Certain MHVs, for example automated MHVs, may be equipped with a variety of sensors, such as proximity sensors, cameras, radar, Light Detection and Ranging (LIDAR), sonar, and the like. In some embodiments, the sensors may (by sensor type and/or in combination with other sensor types) provide 360-degree coverage of the area surrounding the MHV. The sensors may be used for, among other purposes, determining the position and orientation of a MHV within a given environment, detecting obstacles within the environment, and autonomously navigating the environment. A computer coupled with the sensors may determine information about the environment based on the output of the various sensors, such as the presence of expected obstacles (e.g., known aisles and walls), unexpected obstacles (e.g., an obstacle in the path of the MHV), location and orientation of the MHV, and the like.

What is being asked:
According to the passage on sensors for MHVs, how much coverage of the area surrounding the MHV may the sensors provide in some embodiments?

Information shown:
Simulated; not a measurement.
{"formula": "K2CuF4", "space_group": "Cmce", "property": "dielectric response", "method": {"name": "r²SCAN finite displacements for the vibrations and the Born charges, by forces and Berry phases, and HSE06 perturbation theory for the electronic permittivity, at 0 K, in its magnetic order", "program": "dft", "known_error": "In our tests of this method on magnetic insulators in which HSE06 gave a value, most of them with a U, the electronic permittivity was typically 5% from the measured one (12 crystals, whose mean errors reached 10%), and the static one typically 7% (15, many measured at room temperature, whose mean errors reached 21%)."}, "notes": ["Perturbation theory here doesn't take r²SCAN with spin, so the electronic permittivity is HSE06's, on the same structure.", "The indices and the reflectance, at normal incidence, hold well below the gap and above the vibrations, and the polarisability is by Clausius and Mossotti's relation. A single permittivity is a mean over directions, and the single index and the reflectance follow from the mean electronic permittivity. The principal indices are listed lowest first, and the birefringence is their spread.", "Tensors have x along a and y in the plane of a and b, and a Born tensor is that of the atom at its site's listed position, with a row for each direction of the field. An element's sites are numbered in the structure's order.", "The listed frequencies are harmonic, at Γ and transverse, with each degenerate set given once. Stability away from Γ wasn't calculated.", "The remaining notes are on the crystal's structure and ground state.", "r²SCAN can choose the wrong magnetic order, or give one to a crystal that really has none."], "caution": "Some of these results are doubtful; see the notes after them.", "values": {"static_permittivity": 6.62, "electronic_permittivity": 2.09, "ionic_permittivity": 4.52, "refractive_index": 1.45, "principal_refractive_indices": [1.442, 1.449, 1.449], "birefringence": 0.006, "reflectance_below_the_gap": 0.033, "electronic_polarisability_Å3_per_formula_unit": 6.89, "static_permittivity_tensor": [[4.5, 0, 0], [0, 7.67, 0], [0, 0, 7.68]], "electronic_permittivity_tensor": [[2.08, 0, 0], [0, 2.1, 0], [0, 0, 2.1]], "born_charges_e": [{"site": "K", "mean": 1.18, "tensor": [[1.22, 0, 0], [0, 1.16, -0.04], [0, 0.04, 1.16]]}, {"site": "Cu", "mean": 1.94, "tensor": [[1.89, 0, 0], [0, 1.96, 0.41], [0, 0.41, 1.97]]}, {"site": "F1", "mean": -1.06, "tensor": [[-1.46, 0, 0], [0, -0.85, 0.07], [0, 0.07, -0.85]]}, {"site": "F2", "mean": -1.09, "tensor": [[-0.7, 0, 0], [0, -1.29, -0.4], [0, -0.4, -1.29]]}], "infrared_active_frequencies_cm-1": [102, 107, 110, 121, 139, 151, 170, 175, 175, 225, 226, 250, 255, 278, 416, 482, 482], "permittivity_that_each_adds": [0.44, 1.26, 0.89, 0.07, 0.02, 0.02, 0.49, 0.0, 0.0, 0.4, 0.4, 0.01, 0.0, 0.07, 0.25, 0.1, 0.1], "other_optical_frequencies_cm-1": [54, 64, 104, 104, 117, 119, 122, 138, 138, 149, 156, 160, 187, 233, 243, 247, 251, 302, 330, 401, 420, 466], "highest_polar_longitudinal_frequency_cm-1": 526}, "structure": {"cell": {"a": 12.695, "b": 5.835, "c": 5.835}, "sites": [["K", "8d", 0.3584, 0, 0], ["Cu", "4a", 0, 0, 0], ["F", "8d", 0.1531, 0, 0], ["F", "8f", 0, 0.2304, 0.2304]], "relaxed_in": "r²SCAN", "starting_structure": "a measured one from the Crystallography Open Database"}, "ground_state": {"method": "r²SCAN", "program": "dft", "energy_above_hull_meV_per_atom": 0, "magnetic_order": "ferromagnetic", "kind_of_order_is_decided_in_this_method": false}, "notes_on_the_results": {"notes": ["Of the 4.52 that the ions add to the mean permittivity, 1.26 comes from the vibration at 107 cm⁻¹ (kinetic energy 56% K and 34% F), 0.89 from that at 110 cm⁻¹ (63% K, 23% F and 13% Cu) and 0.49 from that at 170 cm⁻¹ (64% K, 20% Cu and 16% F). The lowest vibration that adds 0.1 or more is at 102 cm⁻¹ (79% K and 12% F), and adds 0.44. The polar vibrations' mean frequency, weighted by what each adds and taken over inverse squares, is 130 cm⁻¹.", "The lowest optical vibration's kinetic energy is 77% F and 23% K, and the highest one's 71% F and 29% Cu.", "Where the gap without exact exchange is narrow or closed, as it is here, HSE06's electronic permittivity can be far off.", "The structure's symmetry forbids piezoelectricity.", "For comparison, the crystal was relaxed again and calculated wholly in PBEsol, with a U of 7 eV on Cu. Its volume there is 0.5% larger. Its gap on the k-mesh is then 3.10 eV. That gives a mean electronic permittivity of 2.28 and a static one of 8.35, with the lowest vibration at 15 cm⁻¹. That relaxation, and any run in PBEsol with phonons or Berry phases, count in this record's times, but not in its values.", "The remaining notes are on the crystal's structure and ground state.", "The magnetic order is undecided, since the lowest states are too close to rank with confidence.", "Without a U, the gap in r²SCAN of a compound with moments on an open d shell can be several times too narrow."]}, "run_times": {"this_property": ["r²SCAN finite-difference Γ-point phonons with their ground state (14 atoms, 120 k-points, spin-polarised): 2.0 min on 16 vCPUs (AMD EPYC).", "r²SCAN single point with Berry-phase polarisation, 13 runs (14 atoms, 7×7×7 k-mesh, spin-polarised): 10 to 58 s each on 16 vCPUs, summing to 6.7 min.", "HSE06 single point (14 atoms, 36 k-points, spin-polarised): 24 s on 16 vCPUs (AMD EPYC).", "HSE06 DFPT permittivity and Born charges with their ground state (14 atoms, 36 k-points, further k-points of its own for the field's response, spin-polarised): 6.0 min on 32 vCPUs (Intel Xeon).", "PBEsol+U single point, 5 runs (14 atoms, spin-polarised): from 9 s (36 k-points, light settings) to 27 s (200 k-points) on 4 vCPUs (AMD EPYC), summing to 71 s.", "PBEsol+U search for the lowest filling of the orbitals, 2 runs (14 atoms, 3×3×3 k-mesh, spin-polarised, light settings): 7 to 53 s each on 4 vCPUs (AMD EPYC).", "PBEsol+U relaxation (14 atoms, 48 k-points, spin-polarised, 5 steps): 21 s on 4 vCPUs (AMD EPYC).", "PBEsol+U single point with band energies, 2 runs (14 atoms, 200 k-points, spin-polarised): 15 s (bands at 77 k-points) and 16 s (bands at 42 k-points) on 16 vCPUs (AMD EPYC).", "PBEsol+U DFPT Γ-point phonons, permittivity and Born charges with their ground state (14 atoms, 48 k-points, further k-points of its own for the field's response, spin-polarised): 73 s on 16 vCPUs (Intel Xeon).", "Together these used 6.2 vCPU-hours."]}}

The completed task:
360-degree coverage.